The thing we can all agree on is that there is a storm packing high winds that very well could change the landscape of the Supreme Court.

That is the political reality that David Prosser faces on April 5th.

Time For Merit Selection Of Wisconsin Supreme Court Justices

Today the Wisconsin State Journal hit the nail on the head in their editorial concerning the spring elections.  Sadly, too few will make it to the final paragraphs in the piece, or think twice about it.

One of the issues where my thinking has evolved to the largest degree over time has to do with the way we select judges to the Wisconsin State Supreme Court.  Twenty years ago I was a strong supporter of the election process which allowed state citizens a direct voice in electing judges. 

I admit there seems something very ‘American’ about the process.  I know there is still a very strong public desire for such elections, as people think that this process allows them to make for a better court system. 

But what is happening to the role of justice in Wisconsin with the blending of very costly campaigns that blur into political races should concern all of us.  The end result is not a better court system, but instead a fractured and deteriorated one. 

That we have allowed supreme court races to become multimillion dollar slugfests is undermining the way justice is conducted on the high court.  After all, the Supreme Court  has refused to adopt a rule on when specific campaign contributions should trigger recusals from cases that are pending before the justices.  That we even need to talk about such issues should send a clear signal that something is wrong, and a remedy is required.

My concern is that the rule of law, and the elevated stature of the judiciary are in jeopardy.  These are  important matters to consider.  I do not think just anyone should be allowed to place their name on the ballot, raise huge amounts of money from special interest sources, and manipulate the voters with never-ending TV commercials.  Justice should not be so easily manipulated.

This may smack some as elitist.  To them I ask they answer two concerns I have.

First, should the style that we witnessed this past November when electing Congress be a model for the way we elect a member to the supreme court? 

Second, does a slick series of ads from faceless contributors with deep pockets mean the candidate has the necessary skills or ethics to well serve the public, or the letter of the law?

I do not feel that those who think it is ‘their right’ to elect supreme court justices ever ponder the larger questions of process and ethics.

Therefore I am in complete agreement with what the WSJ penned today.

Then there’s the state Supreme Court race, which is shaping up to be another mud bath featuring millions of dollars in attack ads soiling the high court’s image.
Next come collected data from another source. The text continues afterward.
Computed values

At the rev-vdW-DF2 level, a sheet of MnOF [Pnma] (number of layers: 2) shows a net magnetic moment μ of 1.3 μB/atom.

According to r²SCAN, the (110) surface of Cs3CoF6 [Fm-3m] (10.2 Å film) (remark: not the ground state; doubtful: the run may have ended in a false, metastable or unconverged electronic or spin state) has a net magnetic moment μ of 0.4 μB/atom.

At the optB88-vdW level, a (100)-oriented Ti2V2CN surface [C2/m] (thickness t = 10.2 Å) shows a net magnetic moment μ of 0.1 μB/atom.

According to PBE, CoPd3N [P4/mmm] has a net magnetic moment μ of 0.3 μB/atom.

At the PBEsol level, a (11-20)-oriented GdZnSi surface [P-6m2] (thickness t = 6.1 Å) shows a net magnetic moment μ of 2.4 μB/atom.

Experiment gives Tb (P63/mmc) a saturation moment per atom of 9.25 μB. According to LDA, hcp elemental terbium [P6_3/mmc] has a net magnetic moment μ of 5.9 μB/atom.

At the RPBE level, a (111)-oriented fcc cobalt metal surface (thickness t = 10.0 Å) shows a net magnetic moment μ of 1.7 μB/atom.

According to PBE, the (110) surface of Heusler Ni2MnSn [Fm-3m] (4.3 Å film) has a net magnetic moment μ of 1.1 μB/atom.

At the LDA level, a (100)-oriented zirconium cobalt trihydride surface [Cmcm] (thickness t = 3.5 Å) shows a net magnetic moment μ of 0.2 μB/atom.

According to r²SCAN+rVV10, a sheet of FeI2 [P-3m1] (4 layers) has a net magnetic moment μ of 1.3 μB/atom.

According to PBE, a (001)-oriented FeCoNi surface [P2/m] (thickness t = 18.4 Å) has a net magnetic moment μ of 1.7 μB/atom.

At the PBEsol level, Nb6Fe7 [R-3m] shows a net magnetic moment μ of 0.5 μB/atom.

At the PBE level, a (10-10)-oriented cobalt digermanide surface [P-3m1] (thickness t = 7.9 Å) (remark: doubtful) shows a net magnetic moment μ of 0.2 μB/atom.

According to r²SCAN, MnSeO4 [Cmcm] has a net magnetic moment μ of 0.8 μB/atom.

At the PBE level, L10 PdNi shows a net magnetic moment μ of 0.5 μB/atom.

At the vdW-DF-C09 level, a (0001)-oriented hcp nickel surface (thickness t = 8.0 Å) shows a net magnetic moment μ of 0.7 μB/atom.

According to PBEsol, the (100) surface of Ni2Au [C2/m] (19.6 Å film) has a net magnetic moment μ of 0.4 μB/atom.

According to PBE+rVV10L, YMoSe3 [P3m1] has a net magnetic moment μ of 0.2 μB/atom.

According to HSEsol, a sheet of NiSnBr6 [R3] (number of layers: 2) has a net magnetic moment μ of 0.2 μB/atom.

According to PBEsol, a (100)-oriented TiNbO4 surface [I-4m2] (thickness t = 5.9 Å) has a net magnetic moment μ of 0.0 μB/atom.

At the LDA level, the (100) surface of YMnAl [P4/nmm] (8.4 Å film) shows a net magnetic moment μ of 0.8 μB/atom.

At the PBE level, the (100) surface of La2NiS4 [I4/mmm] (11.7 Å film) shows a net magnetic moment μ of 0.1 μB/atom.

At the r²SCAN level, the (100) surface of VRh2Sn [I4/mmm] (6.0 Å film) shows a net magnetic moment μ of 0.5 μB/atom.

According to PBEsol, ZnMn2Se4 [Fd-3m] has a net magnetic moment μ of 1.1 μB/atom.

According to WC, MnCoGe2 [P6/mmm] has a net magnetic moment μ of 0.4 μB/atom.

At the PBE level, Mn3Co3AsP2 [P-62m] shows a net magnetic moment μ of 1.0 μB/atom.

According to PBEsol, TiMnZnPb [Pmm2] has a net magnetic moment μ of 0.7 μB/atom.

At the rev-vdW-DF2 level, CdI2-type vanadium(IV) telluride shows a net magnetic moment μ of 0.3 μB/atom.

At the LDA level, a (010) film of TiAl2 (about 12 Å thick, with Co for the outermost Al) shows a net magnetic moment μ of 0.0 μB/atom.

According to LDA, a (10-10)-oriented CoAg surface [R-3m] (thickness t = 3.9 Å) has a net magnetic moment μ of 0.9 μB/atom.

At the PBEsol level, a (111)-oriented L12 Pd3Fe surface (thickness t = 4.4 Å) shows a net magnetic moment μ of 1.0 μB/atom.

According to PBEsol, a (110)-oriented Fe2CoNiB2 surface [Fmm2] (thickness t = 7.1 Å) has a net magnetic moment μ of 0.9 μB/atom.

It’s a terrible way to select our top judges, who unlike other elected officials are supposed to be impartial and insulated from public influence.
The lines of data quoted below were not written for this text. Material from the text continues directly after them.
DFT results

compound  symmetry  system  method  remark  result
orthorhombic Bi2InSbTe6  Imm2  -  MACE-MPA-0 (machine-learned potential)  -  lowest optical phonon frequency at Γ (imaginary shown as negative) 15.29 cm^-1
Zr2TaGe6  C222  -  GGA-PBEsol  -  heat of formation -0.54 eV per atom
tetragonal MgScIr4Ga2  P4/mmm  neutral Ga-on-Mg antisite, 32-atom cell  HISS  -  average DOS within approximately ±0.4 eV of the Fermi level 0.109 states/eV per atom
monoclinic Cd4Zn3SeS6  C2  close pair  GGA-PBEsol  -  pair interaction energy (negative = attractive) -0.013 eV
trigonal V2W(10-10) surface  P-3m1  3.7 Å film  SevenNet-l3i5 (machine-learned potential)  -  surface energy γ 3.34 J/m2
rhombohedral Pd2NiGe4(10-11) surface  R-3m  9.9 Å film  HISS  -  average DOS within approximately ±0.2 eV of the Fermi level 0.314 states/eV per atom
hexagonal Be2Zr  P6/mmm  -  GGA-PBEsol  -  heat of formation -0.16 eV per atom
monoclinic Cu7Al3  C2/m  -  DFT-LDA  doubtful: it includes the strain energy of another functional's geometry  heat of formation -0.22 eV per atom
orthorhombic Rh2Ni3(001) surface  Immm  12.8 Å film  r²SCAN  -  average DOS within approximately ±0.2 eV of the Fermi level 0.904 states/eV per atom; spin polarisation near the Fermi level -58.50 %; highest spin magnetic moment among all atomic sites 1.144 Bohr magnetons
tetragonal Ni5GaSe8  I-4m2  Se-site N (next to 1 Ga and 3 Ni), 1 in 16  r²SCAN  -  lattice parameter a 7.038 Å; lattice constant c 9.972 Å; average nearest-neighbor distance at the 4-coordinate dopant site 2.023 Å; atomic volume change ΔΩ/Ω_0 -4.290 %
orthorhombic InB4Sb5(100) surface  Imm2  7.5 Å film  GGA-PBEsol  -  calculated lowest direct bandgap 0.563 eV
FePt4Ni4  I4/mmm  (100) surface, 7.8 Å film  HSE  doubtful: the cells may be in different spin or electronic states, so their differences needn't come from the stated change  vacuum work function 4.66 eV
tetragonal Fe2CoPt3  P4/mmm  Co-site Ni, 25% Ni  AM05  -  average DOS within approximately ±0.4 eV of the Fermi level 0.977 states/eV per atom; spin polarisation near the Fermi level -47.83 %; total magnetic moment per cell 34.38 Bohr magnetons; highest spin magnetic moment among all atomic sites 2.980 Bohr magnetons
rhombohedral TiTa2Ru4Al(11-20) surface  R-3m  10.9 Å film  rMS-RPBEl  doubtful: it includes the strain energy of another functional's geometry  surface energy γ 2.58 J/m2
SrPd2Al  R-3m  -  PET-OMat-S (machine-learned potential)  -  C44 16.95 GPa; polycrystalline Poisson's ratio ν (Hill average) 0.316; speed of sound (longitudinal, polycrystalline) 3.732 km/s; transverse wave speed c_T in a polycrystalline solid 1.935 km/s; Debye temperature derived from elastic moduli 228.2 K
CaScCu2Ga2  P-3m1  -  r²SCAN  -  average DOS within approximately ±0.2 eV of the Fermi level 0.427 states/eV per atom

For now, Wisconsin is stuck with its badly flawed judicial elections. And it’s hard to see how public financing of campaigns will change much, given that special interest groups can still spend whatever they want.

There is a way to correct the problems which comes from electing justices.   That would be just stop electing them!
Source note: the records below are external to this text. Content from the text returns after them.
Calculated properties

TlGaF6 (R-3), Al substituting for Ga, 1 in 4 / PBEsol+D3(BJ) (remark: doubtful: it includes the strain energy of another functional's geometry) / substitution energy -3.60 eV
Ba2Mg4Sn3Ge (P-4m2), neutral Sn vacancy (4-fold site), 30-atom cell / r2SCAN / mean outward shift of the defect site's first shell of neighbours -0.222 Å / largest shift of a host atom 0.236 Å
triclinic Ga<sub>8</sub>Te<sub>3</sub>SeS<sub>4</sub> (P1, triclinic), neutral interstitial gallium, relative to the pure elements, supercell of 32 atoms / r²SCAN+D4 / defect formation energy 1.72 eV
GaSF, cadmium at the gallium position in a sheet, 1 in every 12 substituted / r²SCAN+D3(BJ)-ATM / net spin moment of the cell 1 μB / largest spin moment on one atom 0.228 μB
In2Ga3Al3N8 (R3m) / r²SCANh / computed widest gap near the Fermi level 2.821 eV / computed gap between filled and empty levels 2.821 eV
monoclinic W<sub>5</sub>CrB<sub>8</sub> (C2, monoclinic) / MACE-MPA-0 (machine-learned potential) / volume 9.4 Å³/atom
orthorhombic IrNb (Pmma, orthorhombic), copper at the niobium position (site 2 of 2), 1 in every 12 substituted / r²SCAN+SOC / density of states within about 0.4 eV of the Fermi level 0.758 states/eV per atom
monoclinic NbVO<sub>4</sub> (C2/m, monoclinic), (001) slab, film 12.5 angstroms in thickness / HSE06 / surface energy 0.72 J/m2
tetragonal Pd<sub>2</sub>BaP<sub>4</sub> (I4/mmm, tetragonal), (100) slab, film 6.8 angstroms in thickness / HSE06 (remark: doubtful: it includes the strain energy of another functional's geometry) / surface energy 0.48 J/m2
Al3InSe10 (P1) / PET-MAD-S 1.6+D3(BJ) (machine-learned potential) / shear modulus (Hill average) 11.12 GPa / Young's modulus (Hill average) 28.06 GPa / highest zone-centre vibration of the computed cell 452.4 cm⁻¹ / energy of mixing from In2Se5 and Al2Se5 in the Cc structure 8.610 meV/atom / Poisson's ratio (Hill average) 0.262
PdPtTe<sub>3</sub>Se, neutral tellurium vacancy (site 1 of 3) in a sheet, 24-atom host supercell / HSE06 (remark: doubtful) / work function 5.52 eV
monoclinic Hf<sub>2</sub>MgS<sub>4</sub> (C2/m, monoclinic), (001) slab, film 11.0 angstroms in thickness / mBEEF (remark: doubtful) / density of states within about 0.2 eV of the Fermi level 0.379 states/eV per atom
monoclinic Nb<sub>3</sub>Ti<sub>2</sub>N<sub>5</sub> (C2/m, monoclinic) / r2SCAN / volume 10.2 Å³/atom
cubic InTi<sub>3</sub>N (Pm-3m, cubic), rhodium at the titanium position, 1 in every 24 substituted / PBEsol / substitution energy 1.13 eV
monoclinic ZnMg<sub>2</sub>O<sub>3</sub> (C2/c, monoclinic) / PBEsol / energy of formation -2.35 eV/atom
YScCS (R3m), (11-20) surface, 5.3 Å film / r²SCAN+D3(BJ)-ATM / surface energy 2.06 J/m2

We should strongly consider, and then implement the merit selection system for placing a judge on the high court.

There are different ways that merit selection can work.  But the process could start with a nonpartisan group that would recommend names for the court.  Then either the governor or legislature might make the selection.  After a set number of years the voters could then vote yes or no on retaining that person for another term. 

What appeals to me so very much is the idea that the first step in the process would insure that only highly qualified and thoughtful names would be advanced.  The ones with low ethical standards that do not mesh with our ideals, or those without intelligence that reflects our needs would be weeded out. 

The likes of  Annette Ziegler or a  Michael Gableman would never surface when the goal is to have the best and brightest serve. 

To allow for the corroded electoral process of electing justices to continue does not serve the greater good, or live up to the standards of justice that we (hopefully) were taught in civics class.